• _Work required_
Keeping every character intact, repeat the whole listing.
Dataset section Start Marker
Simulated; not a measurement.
{"formula": "Sc6Sn2CN", "space_group": "P4/mmm", "property": "plasma frequency and Fermi velocity", "method": {"name": "r²SCAN", "program": "The DFT code and BoltzTraP2 26.3.1", "known_error": "In our tests on 28 metals, its plasma frequencies missed the measured ones by 13% in the median and were mostly too high, most of all in the magnets Fe and FeSn, at 1.7 and 2.6 times the measured."}, "notes": ["BoltzTraP2 interpolated the bands from 126 irreducible k-points. The sums over the Fermi surface are at 300 K, without spin–orbit coupling. The plasma frequency is Drude's, unscreened. All electrons are taken to have one mean free path λ, which isn't calculated. Correlations that make electrons heavier are left out."], "values": {"plasma_frequency_eV": 3.18, "rms_fermi_velocity_1e5_m_per_s": 3.61, "resistivity_times_mean_free_path_1e-16_ohm_m2": 17.6, "lowest_plasma_frequency_eV": 2.97, "highest_plasma_frequency_eV": 3.29, "resistivity_times_mean_free_path_along_best_axis_1e-16_ohm_m2": 16.5, "resistivity_times_mean_free_path_along_worst_axis_1e-16_ohm_m2": 20.3}, "structure": {"cell": {"a": 4.483, "c": 8.963}, "sites": [["Sc", "2e", 0, 0.5, 0.5], ["Sc", "2f", 0, 0.5, 0], ["Sc", "2g", 0, 0, 0.2519], ["Sn", "2h", 0.5, 0.5, 0.2508], ["C", "1a", 0, 0, 0], ["N", "1b", 0, 0, 0.5]], "relaxed_in": "r²SCAN", "starting_structure": "a calculated one from the Alexandria database"}, "ground_state": {"method": "r²SCAN", "program": "dft", "energy_above_hull_meV_per_atom": 0, "magnetic_order": "none"}, "notes_on_the_results": {"notes": ["The plasma frequency is 3.29 eV in the ab plane and 2.97 along c, with a root mean square of 3.18. On their own k-mesh, these sums have 0.54 states per eV and atom at the Fermi level.", "The resistivity times λ is 16.5 × 10⁻¹⁶ Ω m² in the ab plane and 20.3 along c, with a harmonic mean of 17.6."]}, "run_times": {"this_property": ["r²SCAN single point with band energies (10 atoms, 216 k-points, bands at 56 k-points): 14 s on 4 vCPUs (AMD EPYC).", "r²SCAN single point with band energies, 2 runs (10 atoms, 216 k-points): 8 s (bands at 126 k-points) and 13 s (bands at 320 k-points) on 16 vCPUs (AMD EPYC).", "BoltzTraP2, band interpolation and Boltzmann transport, 2 runs (10 atoms, 7 bands): 2 s (56 irreducible k-points) and 3 s (126 irreducible k-points) on 4 vCPUs (AMD EPYC).", "Together these used 6.9 vCPU-minutes."]}}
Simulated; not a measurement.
{"formula": "In2O3", "space_group": "Ia-3", "property": "point defect", "of": {"defect": "interstitial H"}, "method": {"name": "HSE06 supercell at one k-point, with the atoms relaxed from where r²SCAN left them after a search in PBEsol, and corrected for its size, with r²SCAN's changes of energy in a larger supercell of 160 atoms", "program": "VASP 6.6.1, with our DFT code for the band gap and the permittivities, and pydefect 0.10.1 for the correction", "known_error": "Hydrogen's levels were 0.09 eV from measured ones on average in eight semiconductors; those tests had no larger supercell and no relaxation in the hybrid."}, "notes": ["Only its likeliest places were calculated, so a lower one may have been missed. Only the nearest neighbours are listed, so longer bonds may be left out.", "The remaining notes are on the crystal's structure and ground state.", "The gap of an oxide of Zn, Cd, In or tetravalent Sn in r²SCAN is often half the real one."], "caution": "Some of these results are doubtful; see the notes after them.", "values": {"host_band_gap_eV": 2.6, "stable_charges": [1, 0], "transition_levels": [{"charges": "+1/0", "above_valence_band_eV": 2.57, "below_conduction_band_eV": 0.03, "kind": "shallow donor"}]}, "structure": {"cell": {"a": 10.158}, "sites": [["In", "8a", 0, 0, 0], ["In", "24d", 0.2839, 0, 0.25], ["O", "48e", 0.0954, 0.1402, 0.6321]], "relaxed_in": "r²SCAN", "starting_structure": "a measured one from the Crystallography Open Database"}, "ground_state": {"method": "r²SCAN", "program": "our DFT code", "energy_above_hull_meV_per_atom": 0, "magnetic_order": "none"}, "notes_on_the_results": {"notes": ["Charges from +1 to −1 were calculated, in a supercell of 80 atoms whose images lie 10.2 Å apart. There, at one mean-value k-point, away from Γ, VASP relaxed 13 defect structures with PBEsol, and then, with r²SCAN, the best at each charge that the defect held. A relaxation stops, often at its first step in the second functional, once it is predicted to gain under 4 meV more in the first or 8 meV in the second, and that gain is counted. One that runs out of steps may have up to 50 meV left. The size correction (after Kumagai and Oba) uses a static permittivity of 10.5.", "VASP then relaxed the perfect cell and four of the defect's structures in HSE06, on the same lattice. The perfect cell's atoms hardly moved. The valence-band top is the perfect cell's highest level, moved by r²SCAN's step from its k-point to the true top, and the gap of 2.6 eV is HSE06's by our DFT code.", "With r²SCAN, VASP also relaxed the states that are stable or nearly so in a larger supercell, of 160 atoms whose images lie 14.4 Å apart, and corrected them likewise. That changed their energies by +0.01 eV at +1. HSE06 wasn't run in that cell, and its energies at those charges are given the same changes.", "As the Fermi level rises through the gap, the defect's charge goes from +1 to 0. (+1/0) is shallow: no deeper state of its electron was found, and a hydrogen-like model with a calculated band mass of 0.21 free-electron masses binds it by roughly 0.026 eV. No negative state was found to be stable in the gap.", "Counting from the valence-band top, the study from r²SCAN's energies, in the same gap, has (+1/0) shallow, about 0.026 eV from the conduction-band bottom by a hydrogen-like model.", "At a charge of +1, it has 1 O at 0.99 Å.", "The defect's own relaxation in HSE06 gained 0.01 eV at +1, 0.01 eV at 0 and 0.02 eV at −1.", "From H₂ gas at 1000 K and 1 bar, whatever else that would form, H⁺ costs −1.90 eV with the Fermi level at the valence-band top.", "These further numbers aren't settled. Another state at a charge of 0 isn't counted, since some of the charge is in a band. If it is counted, then by HSE06's own states, at +1, 0 and −1, (+1/0) lies 0.59 eV inside the conduction band. The energy of so spread an electron depends on the cell. At its one k-point, the perfect crystal's lowest empty level lies 0.94 eV above the conduction-band bottom, and the electron gains up to 0.12 eV by exchange with itself.", "A shallow level's depth isn't the hybrid's own, since the model takes its mass and permittivity from the study in r²SCAN. HSE06 often makes so wide a gap too narrow, by a few tenths of an eV or, in the widest, by over 2 eV, so levels may lie further from one edge or both than is given, and one just inside the true gap may be missed."]}, "run_times": {"this_property": ["Our DFT code, r²SCAN single point (40 atoms, 3×3×3 k-mesh): 7 s on 4 vCPUs (AMD EPYC).", "Our DFT code, HSE06 single point with band energies (40 atoms, 3×3×3 k-mesh, bands at 4 k-points): 1.7 min on 32 vCPUs (AMD EPYC).", "Our DFT code, r²SCAN single point with band energies (40 atoms, 32 k-points, bands at 4 k-points): 18 s on 4 vCPUs (AMD EPYC).", "Our DFT code, r²SCAN DFPT Γ-point phonons, permittivity and Born charges with their ground state (40 atoms, 3×3×3 k-mesh, 3×3×3 k-mesh for the density and further k-points of its own for the field's response): 2.6 min on 16 vCPUs (AMD EPYC).", "pydefect, finite-size charge corrections, 16 runs: 1 to 2 s each on 4 vCPUs, summing to 31 s.", "Its runs, timed or not, include those on the perfect crystal, and the semilocal search for the defect's structures."]}}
Dataset section End Marker
• _Solution to this problem_
Simulated; not a measurement.
{"formula": "Sc6Sn2CN", "space_group": "P4/mmm", "property": "plasma frequency and Fermi velocity", "method": {"name": "r²SCAN", "program": "The DFT code and BoltzTraP2 26.3.1", "known_error": "In our tests on 28 metals, its plasma frequencies missed the measured ones by 13% in the median and were mostly too high, most of all in the magnets Fe and FeSn, at 1.7 and 2.6 times the measured."}, "notes": ["BoltzTraP2 interpolated the bands from 126 irreducible k-points. The sums over the Fermi surface are at 300 K, without spin–orbit coupling. The plasma frequency is Drude's, unscreened. All electrons are taken to have one mean free path λ, which isn't calculated. Correlations that make electrons heavier are left out."], "values": {"plasma_frequency_eV": 3.18, "rms_fermi_velocity_1e5_m_per_s": 3.61, "resistivity_times_mean_free_path_1e-16_ohm_m2": 17.6, "lowest_plasma_frequency_eV": 2.97, "highest_plasma_frequency_eV": 3.29, "resistivity_times_mean_free_path_along_best_axis_1e-16_ohm_m2": 16.5, "resistivity_times_mean_free_path_along_worst_axis_1e-16_ohm_m2": 20.3}, "structure": {"cell": {"a": 4.483, "c": 8.963}, "sites": [["Sc", "2e", 0, 0.5, 0.5], ["Sc", "2f", 0, 0.5, 0], ["Sc", "2g", 0, 0, 0.2519], ["Sn", "2h", 0.5, 0.5, 0.2508], ["C", "1a", 0, 0, 0], ["N", "1b", 0, 0, 0.5]], "relaxed_in": "r²SCAN", "starting_structure": "a calculated one from the Alexandria database"}, "ground_state": {"method": "r²SCAN", "program": "dft", "energy_above_hull_meV_per_atom": 0, "magnetic_order": "none"}, "notes_on_the_results": {"notes": ["The plasma frequency is 3.29 eV in the ab plane and 2.97 along c, with a root mean square of 3.18. On their own k-mesh, these sums have 0.54 states per eV and atom at the Fermi level.", "The resistivity times λ is 16.5 × 10⁻¹⁶ Ω m² in the ab plane and 20.3 along c, with a harmonic mean of 17.6."]}, "run_times": {"this_property": ["r²SCAN single point with band energies (10 atoms, 216 k-points, bands at 56 k-points): 14 s on 4 vCPUs (AMD EPYC).", "r²SCAN single point with band energies, 2 runs (10 atoms, 216 k-points): 8 s (bands at 126 k-points) and 13 s (bands at 320 k-points) on 16 vCPUs (AMD EPYC).", "BoltzTraP2, band interpolation and Boltzmann transport, 2 runs (10 atoms, 7 bands): 2 s (56 irreducible k-points) and 3 s (126 irreducible k-points) on 4 vCPUs (AMD EPYC).", "Together these used 6.9 vCPU-minutes."]}}
Simulated; not a measurement.
{"formula": "In2O3", "space_group": "Ia-3", "property": "point defect", "of": {"defect": "interstitial H"}, "method": {"name": "HSE06 supercell at one k-point, with the atoms relaxed from where r²SCAN left them after a search in PBEsol, and corrected for its size, with r²SCAN's changes of energy in a larger supercell of 160 atoms", "program": "VASP 6.6.1, with our DFT code for the band gap and the permittivities, and pydefect 0.10.1 for the correction", "known_error": "Hydrogen's levels were 0.09 eV from measured ones on average in eight semiconductors; those tests had no larger supercell and no relaxation in the hybrid."}, "notes": ["Only its likeliest places were calculated, so a lower one may have been missed. Only the nearest neighbours are listed, so longer bonds may be left out.", "The remaining notes are on the crystal's structure and ground state.", "The gap of an oxide of Zn, Cd, In or tetravalent Sn in r²SCAN is often half the real one."], "caution": "Some of these results are doubtful; see the notes after them.", "values": {"host_band_gap_eV": 2.6, "stable_charges": [1, 0], "transition_levels": [{"charges": "+1/0", "above_valence_band_eV": 2.57, "below_conduction_band_eV": 0.03, "kind": "shallow donor"}]}, "structure": {"cell": {"a": 10.158}, "sites": [["In", "8a", 0, 0, 0], ["In", "24d", 0.2839, 0, 0.25], ["O", "48e", 0.0954, 0.1402, 0.6321]], "relaxed_in": "r²SCAN", "starting_structure": "a measured one from the Crystallography Open Database"}, "ground_state": {"method": "r²SCAN", "program": "our DFT code", "energy_above_hull_meV_per_atom": 0, "magnetic_order": "none"}, "notes_on_the_results": {"notes": ["Charges from +1 to −1 were calculated, in a supercell of 80 atoms whose images lie 10.2 Å apart. There, at one mean-value k-point, away from Γ, VASP relaxed 13 defect structures with PBEsol, and then, with r²SCAN, the best at each charge that the defect held. A relaxation stops, often at its first step in the second functional, once it is predicted to gain under 4 meV more in the first or 8 meV in the second, and that gain is counted. One that runs out of steps may have up to 50 meV left. The size correction (after Kumagai and Oba) uses a static permittivity of 10.5.", "VASP then relaxed the perfect cell and four of the defect's structures in HSE06, on the same lattice. The perfect cell's atoms hardly moved. The valence-band top is the perfect cell's highest level, moved by r²SCAN's step from its k-point to the true top, and the gap of 2.6 eV is HSE06's by our DFT code.", "With r²SCAN, VASP also relaxed the states that are stable or nearly so in a larger supercell, of 160 atoms whose images lie 14.4 Å apart, and corrected them likewise. That changed their energies by +0.01 eV at +1. HSE06 wasn't run in that cell, and its energies at those charges are given the same changes.", "As the Fermi level rises through the gap, the defect's charge goes from +1 to 0. (+1/0) is shallow: no deeper state of its electron was found, and a hydrogen-like model with a calculated band mass of 0.21 free-electron masses binds it by roughly 0.026 eV. No negative state was found to be stable in the gap.", "Counting from the valence-band top, the study from r²SCAN's energies, in the same gap, has (+1/0) shallow, about 0.026 eV from the conduction-band bottom by a hydrogen-like model.", "At a charge of +1, it has 1 O at 0.99 Å.", "The defect's own relaxation in HSE06 gained 0.01 eV at +1, 0.01 eV at 0 and 0.02 eV at −1.", "From H₂ gas at 1000 K and 1 bar, whatever else that would form, H⁺ costs −1.90 eV with the Fermi level at the valence-band top.", "These further numbers aren't settled. Another state at a charge of 0 isn't counted, since some of the charge is in a band. If it is counted, then by HSE06's own states, at +1, 0 and −1, (+1/0) lies 0.59 eV inside the conduction band. The energy of so spread an electron depends on the cell. At its one k-point, the perfect crystal's lowest empty level lies 0.94 eV above the conduction-band bottom, and the electron gains up to 0.12 eV by exchange with itself.", "A shallow level's depth isn't the hybrid's own, since the model takes its mass and permittivity from the study in r²SCAN. HSE06 often makes so wide a gap too narrow, by a few tenths of an eV or, in the widest, by over 2 eV, so levels may lie further from one edge or both than is given, and one just inside the true gap may be missed."]}, "run_times": {"this_property": ["Our DFT code, r²SCAN single point (40 atoms, 3×3×3 k-mesh): 7 s on 4 vCPUs (AMD EPYC).", "Our DFT code, HSE06 single point with band energies (40 atoms, 3×3×3 k-mesh, bands at 4 k-points): 1.7 min on 32 vCPUs (AMD EPYC).", "Our DFT code, r²SCAN single point with band energies (40 atoms, 32 k-points, bands at 4 k-points): 18 s on 4 vCPUs (AMD EPYC).", "Our DFT code, r²SCAN DFPT Γ-point phonons, permittivity and Born charges with their ground state (40 atoms, 3×3×3 k-mesh, 3×3×3 k-mesh for the density and further k-points of its own for the field's response): 2.6 min on 16 vCPUs (AMD EPYC).", "pydefect, finite-size charge corrections, 16 runs: 1 to 2 s each on 4 vCPUs, summing to 31 s.", "Its runs, timed or not, include those on the perfect crystal, and the semilocal search for the defect's structures."]}}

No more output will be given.